Our righteousness comes through faith. It is a gift that comes to us through our faith, not something we earn by our good works or by our good life. The work involved that makes us righteous is Christ's work on the cross, namely his work of atoning, by his suffering, for our sins, thus making full reparation for them that satisfies divine justice on our behalf. Christ's part in our justification is to do the work on the cross. Our part in our justification is to put our faith in Christ's work.

"For no human being will be justified in his sight by works of the law" (Romans 3:20). "For we hold that a man is justified by faith apart from works of law" (Romans 3:28). "For by grace you have been saved through faith, and that not of yourselves; it is the gift of God, not of works, lest anyone should boast" (Ephesians 2:8-9 NKJV).

We "know that a man is not justified by works of the law but through faith in Jesus Christ, even we have believed in Christ Jesus, in order to be justified by faith in Christ, and not by works of the law, because by works of the law shall no one be justified" (Galatians 2:16). "But that no one is justified by the law in the sight of God is evident, for ‘the just shall live by faith'" (Galatians 3:11 NKJV). "I do not nullify the grace of God; for if justification were through the law, then Christ died to no purpose" (Galatians 2:21).

"But when the goodness and loving kindness of God our Savior appeared, he saved us, not because of deeds done by us in righteousness, but in virtue of his own mercy, by the washing of regeneration and renewal in the Holy Spirit" (Titus 3:4-5). "Let me ask you only this: Did you receive the Spirit by works of the law, or by hearing with faith?" (Galatians 3:2).

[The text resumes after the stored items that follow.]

Relaxed structures from a DFT study of Si substituting for Co at the asymmetric 61.9° grain boundary (1 -5 5)/(-7 -1 1) (Σ17) in fluorite CoSi2

They can include metastable forms and reference structures, such as a clean host or a free molecule. Learned potentials proposed many of the starting structures, and made any amorphous part.

A form of the boundary (Co62Si172), relaxed in r2SCAN:
234
Lattice="7.5173 0 0.0048 1.8793 13.4211 0.003 -3.7415 10.0038 31.6771" pbc="T T T"
Si 3.766 1.284 0.18
Si 7.511 1.289 0.179
Co 1.883 2.611 0.379
Co 5.634 2.627 0.409
Si 3.756 3.971 0.575
Si 7.516 3.955 0.589
Si 3.735 6.585 0.91
Si 7.541 6.59 0.919
Co 1.882 7.913 1.065
Co 5.635 7.898 1.101
Si 3.745 9.214 1.272
Si 7.53 9.216 1.28
Si 3.756 11.76 1.701
Si 7.519 11.785 1.719
Co 1.895 13.12 1.903
Co 5.618 13.124 1.92
Si 5.637 1.043 2.079
Si 1.874 1.079 2.069
Si 1.881 3.704 2.361
Si 5.636 3.716 2.405
Co 3.717 5.062 2.68
Co 7.552 5.06 2.681
Si 5.632 6.312 2.669
Si 1.876 6.39 2.782
Si 1.873 8.84 3.145
Si 5.644 8.939 3.058
Co 3.756 10.044 3.462
Co 7.52 10.068 3.46
Si 1.885 11.468 3.537
Si 5.632 11.471 3.544
Si 1.839 14.283 3.858
Si 5.68 14.297 3.872
Co 5.641 2.238 4.222
Si 0.028 3.429 4.192
Si 3.74 3.44 4.202
Si 4.131 6.197 4.61
Si 7.133 6.203 4.603
Si 3.768 8.562 5.217
Si 7.512 8.556 5.197
Si 3.757 11.4 5.316
Si 7.525 11.419 5.299
Co 1.914 12.729 5.405
Co 5.612 12.721 5.41
Si 1.884 2.954 5.497
Si 7.52 13.902 5.714
Si 3.764 13.993 5.777
Si 5.637 5.158 6.127
Si 5.644 2.865 6.578
Si 1.868 8.496 6.793
Si 5.663 8.728 6.828
Si 3.766 10.358 7.429
Si 7.518 10.53 7.479
Si 1.883 3.811 7.61
Si 1.847 12.271 7.658

Si 7.964 2.173 3.735
Si 0.164 9.861 3.727
Si 7.862 6.063 3.762
Si 3.972 5.768 3.888
Si 7.836 9.845 3.945
Si 4.056 1.91 4.045
Si 3.857 9.718 4.232
Si 0.432 0.273 5.031
Si 7.928 4.106 5.104
Si 7.961 0.27 5.201
Si 0.19 4.297 5.213
Si 0.192 7.931 5.166
Si 7.867 7.892 5.239
Si 4.062 3.917 5.284
Si 3.98 7.686 5.322
Si 4.095 0.108 5.495
Si 9.968 0.286 6.451
Si 9.819 4.074 6.515
Si 9.828 7.886 6.542
Si 2.096 4.013 6.558
Si 6.029 4.028 6.556
Si 2.053 7.839 6.612
Si 5.955 7.841 6.604
Si 2.114 0.209 6.683
Si 6.096 0.193 6.68
Si 9.862 2.164 7.898
Si 9.836 5.99 7.942
Si 9.887 9.846 7.87
Si 2.069 2.15 7.993
Si 6.013 2.149 7.974
Si 2.068 5.938 7.966
Si 5.989 5.931 7.954
Si 2.106 9.764 7.969
Si 6.016 9.765 7.965
Si 4.044 2.162 9.291
Si 7.949 2.154 9.3
Si 11.717 2.161 9.349
Si 11.728 5.934 9.34
Si 4.037 5.955 9.283
Si 7.906 5.953 9.31
Si 0.199 9.766 9.33
Si 4.063 9.788 9.296
Si 7.951 9.781 9.292
Si 4.04 0.194 10.591
Si 7.922 0.196 10.594
Si 11.739 0.185 10.623
Si 4.025 4.073 10.68
Si 7.915 4.069 10.707
Si 11.74 4.066 10.747
Si 11.751 7.837 10.734
Si 4.039 7.858 10.684
Si 7.923 7.852 10.705
Si 5.975 0.231 11.914
Si 2.127 0.213 11.954
Si 5.944 4.09 12.035
Si 9.822 11.678 11.966
Si 2.137 4.088 12.096
Si 9.821 4.076 12.094
Si 2.145 7.843 12.111
Si 5.955 7.844 12.074
Si 9.823 7.793 12.102
Si 5.902 2.133 13.307
Si 9.826 2.064 13.269
Si 2.091 9.864 13.326
Si 5.997 9.877 13.267
Si 2.163 2.11 13.35
Si 9.815 9.767 13.353
Si 5.912 5.927 13.541
Si 2.161 5.943 13.595
Si 9.824 5.926 13.59
Si 7.869 2.024 14.529
Si 11.747 2.03 14.595
Si 4.064 10.024 14.57
Si 7.878 9.74 14.677
Si 11.727 9.784 14.715
Si 4.042 2.199 14.788
Si 7.83 5.853 14.917
Si 11.784 5.934 14.985
Si 4.05 5.938 15.104
Si 7.861 11.723 15.921
Si 4.135 8.226 15.975
Si 11.653 11.733 16.02
Si 4.026 0.284 16.121
Si 7.878 3.748 16.076
Si 11.731 3.8 16.096
Si 7.784 7.87 16.147
Si 11.853 7.985 16.248
Si 4.009 3.814 16.568
H 9.624 9.794 17.128
Si 9.694 0.685 17.285
Si 9.809 3.162 17.281
Si 9.752 8.306 17.311
Si 2.372 8.685 17.403
Si 6.038 11.705 17.392
Si 2.002 11.794 17.405
Si 5.919 8.532 17.473
Si 6.179 3.224 17.645
Si 1.818 3.318 17.736
N 6.086 10.137 18.18
N 2.115 10.253 18.261
N 1.637 1.648 18.482
N 6.285 1.555 18.456
N 2.782 7.44 18.556
N 5.666 7.38 18.748
H 6.395 6.673 18.817
N 9.817 4.003 18.871
N 6.656 4.341 18.945
N 1.348 4.531 18.944
H 11.593 7.186 18.903
H 6.806 10.102 18.912
N 4.027 5.102 19.447
Si 4.191 6.835 19.418
N 11.135 9.896 19.447
Si 9.933 11.162 19.406
Si 1.363 7.336 19.546
Si 9.825 8.722 19.62
Si 8.235 4.073 19.664
Si 11.341 4.257 19.762
Si 1.249 10.153 19.797
Si 0.791 1.375 20.054
N 8.751 10.087 20.128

This is the great and marvelous discovery that every Christian of every age has to make for himself. This is where Christianity is different from all natural religions, all of which are based on works-righteousness. Here Christianity is unique. It is based on God's direct, special revelation that righteousness comes to us as a result of the work of a Redeemer, who does the necessary work for us, and its results are applied to us only if we put our faith in him for our salvation.

Then God counts Christ's death on the cross as paying for our sins and reconciling us with the Father. So, as far as God is concerned, the sins of those who put their faith in Christ are blotted out, and they are set free with the freedom of the children of God and are declared and made righteous and holy before God, with Christ's own righteousness reckoned to them (Romans 4:22-25). And not only that, but we are also made holy - sanctified - by Christ's work on the cross through our faith in him. So the basic Christian doctrine of salvation is justification by faith, not works.

But we must also stress that faith includes genuine repentance for our sins and the intention of abandoning them, and that once justified by faith without works, we must immediately enter into a life-long process of progressive sanctification, whereby we live a good life in accord with God's moral law, which our new justified state now enables us to keep.

There is no such thing as a "carnal Christian," who continues to be dominated by grave sin. So-called "carnal Christians" are not really justified and are not saved. They either never were saved or that they have lost their salvation.

This is why we so rejoice at Christmas, at the birth of Christ. It is because he has saved us from our sins and from a life of sin. It is because he has justified us through our faith, because of his reparation-making death on the cross. And today, which is a preparation for next Christmas, we rejoice in the incarnation of our Savior and Lord in the womb of the Blessed Virgin Mary.